■ **What to produce**
If a line of the data below contains the string "dimensions", copy it into your answer.

■ **Records provided**
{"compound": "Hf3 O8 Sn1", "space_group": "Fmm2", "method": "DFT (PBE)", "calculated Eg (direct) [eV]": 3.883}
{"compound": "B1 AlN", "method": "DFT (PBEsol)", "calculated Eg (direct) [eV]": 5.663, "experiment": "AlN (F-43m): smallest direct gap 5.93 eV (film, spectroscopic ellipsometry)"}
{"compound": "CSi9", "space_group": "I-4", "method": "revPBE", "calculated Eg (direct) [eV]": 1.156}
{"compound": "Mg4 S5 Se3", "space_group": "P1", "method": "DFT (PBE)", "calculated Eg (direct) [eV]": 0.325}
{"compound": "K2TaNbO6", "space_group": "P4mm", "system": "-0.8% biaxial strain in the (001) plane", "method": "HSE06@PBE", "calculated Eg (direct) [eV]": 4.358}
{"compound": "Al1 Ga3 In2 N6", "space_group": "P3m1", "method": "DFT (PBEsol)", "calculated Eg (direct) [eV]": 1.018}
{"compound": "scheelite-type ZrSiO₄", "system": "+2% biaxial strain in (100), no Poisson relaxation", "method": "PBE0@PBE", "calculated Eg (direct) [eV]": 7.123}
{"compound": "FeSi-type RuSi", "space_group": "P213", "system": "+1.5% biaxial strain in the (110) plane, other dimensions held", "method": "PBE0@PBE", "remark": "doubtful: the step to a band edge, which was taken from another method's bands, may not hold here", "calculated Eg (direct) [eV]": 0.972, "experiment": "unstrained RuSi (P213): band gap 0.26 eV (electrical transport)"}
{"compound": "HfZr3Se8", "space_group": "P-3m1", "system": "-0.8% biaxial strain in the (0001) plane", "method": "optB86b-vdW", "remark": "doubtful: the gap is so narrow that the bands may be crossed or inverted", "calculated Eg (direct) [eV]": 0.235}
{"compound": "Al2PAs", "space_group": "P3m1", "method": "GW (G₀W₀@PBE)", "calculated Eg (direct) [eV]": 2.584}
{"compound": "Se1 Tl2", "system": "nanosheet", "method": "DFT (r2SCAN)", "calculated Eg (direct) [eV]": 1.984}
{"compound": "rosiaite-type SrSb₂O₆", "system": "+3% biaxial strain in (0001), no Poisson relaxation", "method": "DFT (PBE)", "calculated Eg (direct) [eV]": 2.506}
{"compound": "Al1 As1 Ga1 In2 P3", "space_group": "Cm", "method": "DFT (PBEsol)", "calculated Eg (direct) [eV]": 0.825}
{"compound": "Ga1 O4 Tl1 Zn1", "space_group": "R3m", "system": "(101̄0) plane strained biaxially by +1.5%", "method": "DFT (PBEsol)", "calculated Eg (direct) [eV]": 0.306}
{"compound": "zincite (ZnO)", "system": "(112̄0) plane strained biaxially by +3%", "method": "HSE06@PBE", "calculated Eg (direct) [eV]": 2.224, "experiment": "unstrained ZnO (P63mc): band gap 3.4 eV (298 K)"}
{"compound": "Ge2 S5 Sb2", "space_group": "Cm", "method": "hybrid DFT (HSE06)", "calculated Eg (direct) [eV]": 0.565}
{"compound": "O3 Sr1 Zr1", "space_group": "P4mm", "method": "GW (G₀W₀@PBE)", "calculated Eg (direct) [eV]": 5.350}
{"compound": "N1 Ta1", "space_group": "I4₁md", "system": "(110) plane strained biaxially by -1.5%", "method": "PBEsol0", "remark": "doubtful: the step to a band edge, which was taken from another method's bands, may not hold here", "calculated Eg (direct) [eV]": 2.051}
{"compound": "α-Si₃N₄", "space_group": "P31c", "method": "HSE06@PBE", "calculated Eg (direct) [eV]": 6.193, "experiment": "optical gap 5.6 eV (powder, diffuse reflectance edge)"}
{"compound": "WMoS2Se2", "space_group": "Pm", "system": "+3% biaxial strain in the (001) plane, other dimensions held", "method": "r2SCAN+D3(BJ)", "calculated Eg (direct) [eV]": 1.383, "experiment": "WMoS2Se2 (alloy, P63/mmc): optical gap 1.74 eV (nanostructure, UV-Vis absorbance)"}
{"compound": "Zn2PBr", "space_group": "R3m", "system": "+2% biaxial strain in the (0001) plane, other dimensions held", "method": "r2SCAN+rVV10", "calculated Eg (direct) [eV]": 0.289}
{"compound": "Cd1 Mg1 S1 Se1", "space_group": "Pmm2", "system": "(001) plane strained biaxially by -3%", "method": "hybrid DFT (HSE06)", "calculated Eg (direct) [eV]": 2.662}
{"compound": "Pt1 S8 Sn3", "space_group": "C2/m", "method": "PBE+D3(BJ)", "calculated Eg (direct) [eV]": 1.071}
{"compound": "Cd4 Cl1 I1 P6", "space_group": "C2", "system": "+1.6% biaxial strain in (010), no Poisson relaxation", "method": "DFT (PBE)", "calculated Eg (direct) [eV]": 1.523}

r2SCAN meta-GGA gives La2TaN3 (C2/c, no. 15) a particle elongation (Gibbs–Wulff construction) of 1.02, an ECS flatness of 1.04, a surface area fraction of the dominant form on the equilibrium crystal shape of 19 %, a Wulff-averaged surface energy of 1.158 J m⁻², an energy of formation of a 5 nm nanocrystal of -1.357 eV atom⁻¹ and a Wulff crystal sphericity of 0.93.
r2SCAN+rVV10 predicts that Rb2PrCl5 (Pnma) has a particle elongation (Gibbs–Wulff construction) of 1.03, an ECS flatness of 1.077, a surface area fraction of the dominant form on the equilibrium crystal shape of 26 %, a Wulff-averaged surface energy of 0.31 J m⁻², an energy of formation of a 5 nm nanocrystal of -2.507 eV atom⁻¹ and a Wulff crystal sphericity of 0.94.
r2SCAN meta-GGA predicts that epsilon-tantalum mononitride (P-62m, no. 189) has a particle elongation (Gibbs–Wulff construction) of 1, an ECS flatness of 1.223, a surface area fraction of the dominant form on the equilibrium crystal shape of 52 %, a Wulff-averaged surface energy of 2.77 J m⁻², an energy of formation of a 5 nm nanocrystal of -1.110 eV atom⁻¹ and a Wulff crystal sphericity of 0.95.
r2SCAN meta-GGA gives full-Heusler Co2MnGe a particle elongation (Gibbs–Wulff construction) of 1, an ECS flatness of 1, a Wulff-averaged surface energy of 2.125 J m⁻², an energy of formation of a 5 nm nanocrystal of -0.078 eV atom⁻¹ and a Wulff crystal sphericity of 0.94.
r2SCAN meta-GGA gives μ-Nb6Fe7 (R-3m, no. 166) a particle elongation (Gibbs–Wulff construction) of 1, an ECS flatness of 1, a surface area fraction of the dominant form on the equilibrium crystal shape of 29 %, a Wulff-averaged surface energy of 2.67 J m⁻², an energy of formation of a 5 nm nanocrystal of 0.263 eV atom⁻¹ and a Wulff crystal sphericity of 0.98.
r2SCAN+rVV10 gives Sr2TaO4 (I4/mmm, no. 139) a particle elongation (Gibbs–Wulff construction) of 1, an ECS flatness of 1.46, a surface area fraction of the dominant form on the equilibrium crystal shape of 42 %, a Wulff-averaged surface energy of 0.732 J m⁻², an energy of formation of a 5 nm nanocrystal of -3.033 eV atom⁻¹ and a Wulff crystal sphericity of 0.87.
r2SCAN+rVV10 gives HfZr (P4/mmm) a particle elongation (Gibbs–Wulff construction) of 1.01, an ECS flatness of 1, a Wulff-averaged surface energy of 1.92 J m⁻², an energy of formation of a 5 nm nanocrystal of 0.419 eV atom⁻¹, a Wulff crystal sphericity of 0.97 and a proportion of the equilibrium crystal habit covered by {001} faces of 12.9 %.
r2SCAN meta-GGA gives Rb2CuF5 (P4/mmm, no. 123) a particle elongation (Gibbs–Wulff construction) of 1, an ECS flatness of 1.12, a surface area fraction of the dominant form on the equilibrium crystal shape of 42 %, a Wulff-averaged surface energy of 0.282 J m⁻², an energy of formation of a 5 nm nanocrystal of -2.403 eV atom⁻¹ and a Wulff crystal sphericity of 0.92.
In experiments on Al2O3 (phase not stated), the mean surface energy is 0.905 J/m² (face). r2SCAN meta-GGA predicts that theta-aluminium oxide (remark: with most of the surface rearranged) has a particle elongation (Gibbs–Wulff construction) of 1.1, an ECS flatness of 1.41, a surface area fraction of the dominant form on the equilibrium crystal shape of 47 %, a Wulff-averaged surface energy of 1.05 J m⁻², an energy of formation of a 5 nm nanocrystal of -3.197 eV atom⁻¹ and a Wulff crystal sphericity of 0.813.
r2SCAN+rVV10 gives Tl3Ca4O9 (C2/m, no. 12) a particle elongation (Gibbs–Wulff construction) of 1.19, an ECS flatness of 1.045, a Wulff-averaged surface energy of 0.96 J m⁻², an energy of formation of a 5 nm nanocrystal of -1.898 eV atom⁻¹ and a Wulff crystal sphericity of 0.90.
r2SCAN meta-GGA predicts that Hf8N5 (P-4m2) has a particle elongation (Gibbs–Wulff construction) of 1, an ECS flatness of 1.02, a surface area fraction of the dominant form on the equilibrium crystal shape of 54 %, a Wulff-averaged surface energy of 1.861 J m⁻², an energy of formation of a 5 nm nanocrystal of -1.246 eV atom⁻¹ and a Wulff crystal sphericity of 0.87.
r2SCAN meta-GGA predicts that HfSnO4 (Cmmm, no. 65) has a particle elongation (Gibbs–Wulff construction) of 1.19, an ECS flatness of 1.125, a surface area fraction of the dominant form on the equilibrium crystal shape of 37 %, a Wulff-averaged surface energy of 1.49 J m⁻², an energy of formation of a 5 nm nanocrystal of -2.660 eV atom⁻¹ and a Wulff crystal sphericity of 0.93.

■ **Response area**
{"compound": "FeSi-type RuSi", "space_group": "P213", "system": "+1.5% biaxial strain in the (110) plane, other dimensions held", "method": "PBE0@PBE", "remark": "doubtful: the step to a band edge, which was taken from another method's bands, may not hold here", "calculated Eg (direct) [eV]": 0.972, "experiment": "unstrained RuSi (P213): band gap 0.26 eV (electrical transport)"}
{"compound": "WMoS2Se2", "space_group": "Pm", "system": "+3% biaxial strain in the (001) plane, other dimensions held", "method": "r2SCAN+D3(BJ)", "calculated Eg (direct) [eV]": 1.383, "experiment": "WMoS2Se2 (alloy, P63/mmc): optical gap 1.74 eV (nanostructure, UV-Vis absorbance)"}
{"compound": "Zn2PBr", "space_group": "R3m", "system": "+2% biaxial strain in the (0001) plane, other dimensions held", "method": "r2SCAN+rVV10", "calculated Eg (direct) [eV]": 0.289}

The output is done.